_ACTIVITY LIST_:
a - Using the news report on the Pedro Bay case, answer these questions.
(i) Who has more on the case for KDLG?
(ii) On what day and date was the change of plea hearing held?
(iii) What class of felony is second degree sexual abuse of a minor?
b - Does each statement below agree with the news report on the Pedro Bay case? Reply yes or no to each, and quote the exact words that decide it.
(i) Everyone taking part in the hearing was in the same place.
(ii) After entering his plea, Jacko let his lawyer do the talking for the remainder of the hearing.
(iii) The state went ahead with all the other charges.

_EXTRACT PROVIDED_:
Lake and Peninsula Borough

Jacko third of three men to plead out in 2012 involving alleged rape, molesting of girl in Pedro Bay. 

State prosecutors reached a deal with Michael Lee Jacko, 50, who recently pleaded guilty in a case involving the sexual abuse of a minor in Pedro Bay. Jacko was the third of three men the young female victim accused of a disturbing pattern of abuse and assault lasting years. KDLG’s Dave Bendinger has more:

Audio transcript below:

The change of plea hearing was held Friday, October 30, after weeks of delays in a case that was filed in 2012.  All parties joined the hearing by phone from different locations, with Judge Pat Douglass presiding.

"As to count three, sexual abuse of a minor in the second degree, how do you plea?" asked Judge Douglass.

"Guilty," said Jacko, leaving his lawyer to speak on his behalf for the rest of the hearing.

Second degree sexual abuse of a minor is a class B felony. The state dismissed four other charges, including two unclassified felonies carry up to 99 year sentences each. Based on the pre-2006 guidelines, when the pleaded to crime occurred, the state said Jacko will serve no more than ten years in jail.

_GIVEN ENTRIES_:
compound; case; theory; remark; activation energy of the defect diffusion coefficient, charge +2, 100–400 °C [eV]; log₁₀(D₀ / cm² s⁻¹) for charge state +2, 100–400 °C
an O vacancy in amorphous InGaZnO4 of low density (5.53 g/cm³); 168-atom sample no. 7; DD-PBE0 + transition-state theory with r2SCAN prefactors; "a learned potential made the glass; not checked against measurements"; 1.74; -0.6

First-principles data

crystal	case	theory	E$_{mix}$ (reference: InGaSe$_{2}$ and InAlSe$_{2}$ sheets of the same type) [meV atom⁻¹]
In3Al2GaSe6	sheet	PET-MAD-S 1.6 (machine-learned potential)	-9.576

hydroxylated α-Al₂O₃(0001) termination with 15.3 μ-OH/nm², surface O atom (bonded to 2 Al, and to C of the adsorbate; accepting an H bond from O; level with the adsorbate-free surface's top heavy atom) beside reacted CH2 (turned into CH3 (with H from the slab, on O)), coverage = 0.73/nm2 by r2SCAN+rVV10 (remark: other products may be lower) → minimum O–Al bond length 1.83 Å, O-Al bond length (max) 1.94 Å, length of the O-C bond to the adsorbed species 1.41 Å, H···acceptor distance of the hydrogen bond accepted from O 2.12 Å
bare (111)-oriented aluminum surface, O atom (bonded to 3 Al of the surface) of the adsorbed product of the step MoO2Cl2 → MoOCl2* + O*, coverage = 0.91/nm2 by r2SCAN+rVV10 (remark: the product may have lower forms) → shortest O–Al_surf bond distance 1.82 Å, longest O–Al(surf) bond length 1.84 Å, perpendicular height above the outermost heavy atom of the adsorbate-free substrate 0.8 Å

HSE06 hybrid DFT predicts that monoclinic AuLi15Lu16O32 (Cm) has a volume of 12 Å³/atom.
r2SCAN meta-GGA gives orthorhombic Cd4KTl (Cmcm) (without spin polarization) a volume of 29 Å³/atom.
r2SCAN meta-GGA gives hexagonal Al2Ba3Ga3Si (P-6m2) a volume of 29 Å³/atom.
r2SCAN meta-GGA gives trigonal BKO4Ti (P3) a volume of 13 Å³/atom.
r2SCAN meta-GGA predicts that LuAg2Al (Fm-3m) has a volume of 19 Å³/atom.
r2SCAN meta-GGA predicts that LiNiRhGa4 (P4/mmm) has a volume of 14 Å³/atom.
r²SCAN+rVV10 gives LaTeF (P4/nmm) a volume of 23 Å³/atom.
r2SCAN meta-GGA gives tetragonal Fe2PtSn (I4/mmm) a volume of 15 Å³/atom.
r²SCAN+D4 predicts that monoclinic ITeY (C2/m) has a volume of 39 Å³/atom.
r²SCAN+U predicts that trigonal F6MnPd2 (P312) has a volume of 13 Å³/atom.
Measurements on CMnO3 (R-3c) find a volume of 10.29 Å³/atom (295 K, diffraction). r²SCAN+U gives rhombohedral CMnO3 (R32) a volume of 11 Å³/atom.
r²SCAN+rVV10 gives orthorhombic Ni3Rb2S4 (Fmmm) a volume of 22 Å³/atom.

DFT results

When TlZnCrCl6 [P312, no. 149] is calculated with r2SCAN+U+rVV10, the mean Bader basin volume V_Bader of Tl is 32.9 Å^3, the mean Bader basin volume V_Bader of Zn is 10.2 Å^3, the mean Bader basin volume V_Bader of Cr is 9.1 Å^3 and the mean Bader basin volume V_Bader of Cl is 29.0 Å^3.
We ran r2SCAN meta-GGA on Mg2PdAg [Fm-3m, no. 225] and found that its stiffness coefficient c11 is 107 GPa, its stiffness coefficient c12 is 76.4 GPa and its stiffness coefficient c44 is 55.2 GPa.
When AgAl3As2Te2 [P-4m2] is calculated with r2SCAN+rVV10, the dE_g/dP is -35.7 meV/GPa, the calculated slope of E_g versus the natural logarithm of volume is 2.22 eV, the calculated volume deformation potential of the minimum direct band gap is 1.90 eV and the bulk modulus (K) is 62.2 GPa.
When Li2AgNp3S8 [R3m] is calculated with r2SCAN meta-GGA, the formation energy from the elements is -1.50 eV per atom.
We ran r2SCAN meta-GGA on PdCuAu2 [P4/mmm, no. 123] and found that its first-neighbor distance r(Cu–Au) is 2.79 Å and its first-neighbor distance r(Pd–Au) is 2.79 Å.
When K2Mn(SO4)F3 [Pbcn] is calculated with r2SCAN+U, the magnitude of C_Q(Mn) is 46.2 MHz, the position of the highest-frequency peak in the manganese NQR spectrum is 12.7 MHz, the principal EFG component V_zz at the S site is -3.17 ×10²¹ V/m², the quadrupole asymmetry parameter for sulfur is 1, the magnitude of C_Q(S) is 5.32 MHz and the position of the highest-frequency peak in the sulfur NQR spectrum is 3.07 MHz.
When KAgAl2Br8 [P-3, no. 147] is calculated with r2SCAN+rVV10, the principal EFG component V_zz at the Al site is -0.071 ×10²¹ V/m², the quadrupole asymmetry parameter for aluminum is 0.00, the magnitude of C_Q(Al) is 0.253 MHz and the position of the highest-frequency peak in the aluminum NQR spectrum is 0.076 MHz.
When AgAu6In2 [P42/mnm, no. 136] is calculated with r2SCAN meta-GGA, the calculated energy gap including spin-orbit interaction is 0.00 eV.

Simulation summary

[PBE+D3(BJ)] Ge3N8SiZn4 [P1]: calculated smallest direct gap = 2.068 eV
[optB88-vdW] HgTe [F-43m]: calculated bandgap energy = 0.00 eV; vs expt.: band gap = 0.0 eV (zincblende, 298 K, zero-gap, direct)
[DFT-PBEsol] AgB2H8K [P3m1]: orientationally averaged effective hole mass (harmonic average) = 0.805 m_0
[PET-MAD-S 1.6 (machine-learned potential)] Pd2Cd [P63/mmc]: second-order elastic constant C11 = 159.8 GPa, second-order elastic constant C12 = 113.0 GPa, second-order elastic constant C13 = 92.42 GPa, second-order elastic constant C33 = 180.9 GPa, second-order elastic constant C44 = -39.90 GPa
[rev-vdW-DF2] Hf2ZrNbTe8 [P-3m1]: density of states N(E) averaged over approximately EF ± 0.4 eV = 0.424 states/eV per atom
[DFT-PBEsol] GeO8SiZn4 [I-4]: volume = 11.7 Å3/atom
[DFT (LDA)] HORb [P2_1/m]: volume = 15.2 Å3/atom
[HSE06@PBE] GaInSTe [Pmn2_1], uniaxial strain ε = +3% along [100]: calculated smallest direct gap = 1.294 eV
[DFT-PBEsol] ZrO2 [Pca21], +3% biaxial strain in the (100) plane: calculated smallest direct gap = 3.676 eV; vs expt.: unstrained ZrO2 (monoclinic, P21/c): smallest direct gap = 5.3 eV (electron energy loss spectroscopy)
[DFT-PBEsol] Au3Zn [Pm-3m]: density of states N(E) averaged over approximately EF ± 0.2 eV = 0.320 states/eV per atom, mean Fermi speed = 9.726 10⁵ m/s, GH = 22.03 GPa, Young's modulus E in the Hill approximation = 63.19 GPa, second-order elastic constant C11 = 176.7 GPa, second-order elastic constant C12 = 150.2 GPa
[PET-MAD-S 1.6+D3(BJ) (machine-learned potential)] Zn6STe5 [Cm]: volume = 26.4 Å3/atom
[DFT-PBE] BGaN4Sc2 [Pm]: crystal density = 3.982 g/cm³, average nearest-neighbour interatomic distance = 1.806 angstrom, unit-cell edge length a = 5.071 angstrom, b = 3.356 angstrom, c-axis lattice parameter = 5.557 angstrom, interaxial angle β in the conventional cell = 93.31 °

_ANSWERS TO THE TASKS_:
a -
(i) Dave Bendinger
(ii) Friday, October 30
(iii) Class B

b -
(i) No: "All parties joined the hearing by phone from different locations"
(ii) Yes: "leaving his lawyer to speak on his behalf for the rest of the hearing"
(iii) No: "The state dismissed four other charges"